MARTIN: But again, I think a lot of people would share your view that education, as this country becomes – and it is extremely diverse and becomes even more diverse, that this is, again - which is one of the reasons we were happy that we had the opportunity to speak about this - an area of, you know, most kids go to public school. So what happens in public school is of deep interest to - I would think - most people.
HUPPENTHAL: I can't be successful in Arizona if TUSD is not successful.
MARTIN: You mean the Tucson school district?
HUPPENTHAL: Yeah. The Tucson...
MARTIN: But again, to the basic point. You know, there was a big brouhaha over the textbooks in Texas recently and the argument there - and the argument here in Arizona is that this is one group's - let's just say for the sake of argument that this curriculum was biased. There are those who argue you're just substituting your bias for their bias, and this really isn't about education. It's about a worldview.
HUPPENTHAL: Well, the other point that we made was that this whole controversy brewing down in Tucson - we had what appeared to be a political faction who had come into a school district and taken over the classes. They weren't subject to review by the principal. Essentially the school board had never reviewed the curriculum and approved it.
So when I got in, I gave them a lot of time to say, okay, bring your curriculum up to your school board. What are you teaching in week one, week two? What books are you bringing into the class? What viewpoints are you using with those books? Have this public discussion in front of the school board, the elected officials representing all of the parents, and put this out in the public.
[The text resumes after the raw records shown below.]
{"formula": "SrZrTeO₆", "sg": "P312", "xc": "HSE06", "volume per atom [Å3/atom]": 14.9}
{"formula": "TcAlSi", "sg": "P4/nmm", "case": "temperature: 300, grain: 20", "xc": "r2SCAN", "phonon thermal conductivity along the c axis at 300 K from r2SCAN Boltzmann transport calculations [W/(m·K)]": 20.84}
{"formula": "CdSb₂", "sg": "I4₁22", "case": "temperature: 600, bands: hse06, doping: 19", "xc": "r²SCAN's bands fitted to HSE06's (with spin-orbit coupling)", "HSE06+SOC band gap of the bands used (negative for band overlap) [eV]": 0.34}
{"formula": "Mg₃Sb₂Se₆", "sg": "C2/m", "xc": "HSE06", "calculated smallest direct gap [eV]": 1.22, "calculated band gap in the presence of spin-orbit coupling [eV]": 0.95}
{"formula": "CdAsP", "sg": "I2₁2₁2₁", "case": "temperature: 600, bands: hse06, carriers: holes, doping: 19", "xc": "r²SCAN's bands fitted to HSE06's (with spin-orbit coupling)", "HSE06 band gap of the underlying bands, including spin–orbit coupling [eV]": 1.16}
{"formula": "Zr₂CH₂", "sg": "P3̄m1", "case": "spin-orbit: if heavy", "xc": "phonons alone in r²SCAN, at 300 K", "phonon-limited electrical resistivity at 300 K [micro-ohm cm]": 8.04, "r2SCAN electron mean free path at 300 K, including any spin-orbit correction [nm]": 26.6}
{"formula": "Ba₂MgTaO₆", "sg": "Fm3̄m", "xc": "r²SCAN+rVV10", "net spin moment [μ_B/atom]": 0.10}
{"formula": "Cu3TiTa3O11", "sg": "C2", "xc": "r²SCAN+U", "calculated smallest direct gap [eV]": 2.16}
{"formula": "gallium phosphide", "case": "temperature: 300", "xc": "r²SCAN+rVV10", "LTC in the direction of easiest heat flow at 300 K from the phonon Boltzmann equation at the r2SCAN level [W/(m·K)]": 107.25, "direction-averaged phonon thermal conductivity of the isotopically pure crystal at 300 K from the Boltzmann transport equation with r2SCAN [W/(m·K)]": 119.78, "four-phonon (4ph) share of scattering among the phonons responsible for heat transport at 300 K from the Peierls–Boltzmann equation in r2SCAN [%]": 16.0, "MFP below which phonons contribute 50% of κ_lat at 300 K (r²SCAN, BTE) [nm]": 730.9, "lattice thermal conductivity along the a axis at 300 K from the Boltzmann transport equation with r2SCAN [W/(m·K)]": 107.25, "BTE-calculated b-direction phonon thermal conductivity κph at 300 K in r2SCAN [W/(m·K)]": 107.25, "experiment": "thermal conductivity = 0.8 W/(cm K)"}
{"formula": "stannite Cu2CdGeSe4", "sg": "I-42m", "xc": "HSE06", "volume per atom [Å3/atom]": 23.4}
{"formula": "chromium niobate", "sg": "P2/c", "xc": "PBEsol+U, of the electrons alone, at long wavelengths", "refractive index n": 2.595, "birefringence Δn": 0.118}
{"formula": "paracostibite cobalt antimony sulfide", "case": "temperature: 300", "xc": "derived from AMSET without the carriers' screening of phonons (r²SCAN's bands fitted to HSE06's, with spin-orbit coupling), and from the phonons' Boltzmann equation (r²SCAN)", "peak n-type ZT at 900 K with the lattice thermal conductivity scaled from 300 K": 0.8}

And so this went on for an entire year. They did not come together, and so that's where we are now. Now we're saying now you have to. You have to go through this process. I'm sort of obsessed with local control and they didn't take control and so now we're sort of forcing them, that school board, you are in charge whether you accept that or not. You've got to get this thing under control and bring your community together.
MARTIN: And to that end, you still have to lead this school district, and as you mentioned, there are still a lot of intense feelings around this, as we certainly know from the public hearings and the public comments and so forth.
What's your next step here to try to, you know, bridge this very big gap?
HUPPENTHAL: Well, I want to bring it to a good place, that we have a richer American history, that we leverage all the negative energy that's associated with this right now in a positive way. You know, most students go through class and they hardly get the gist of it, is what the data shows, and so we have this incredible public discussion going on about education, a little bit more friction than I would like, a little bit more conflict than I would like, but it's creating a lot of energy.
So now the question is going to be, can I leverage that energy for a positive purpose or is it going to end up being, ending up in a bad place? It's an incredibly complex situation that I have to deal with. Hopefully I can bring it to a good place.
MARTIN: John Huppenthal is the Superintendent of Public Instruction in the state of Arizona. We caught up with him in Washington, D.C., where he's having meetings with the Department of Education here.
Mr. Huppenthal, thanks so much for speaking with us.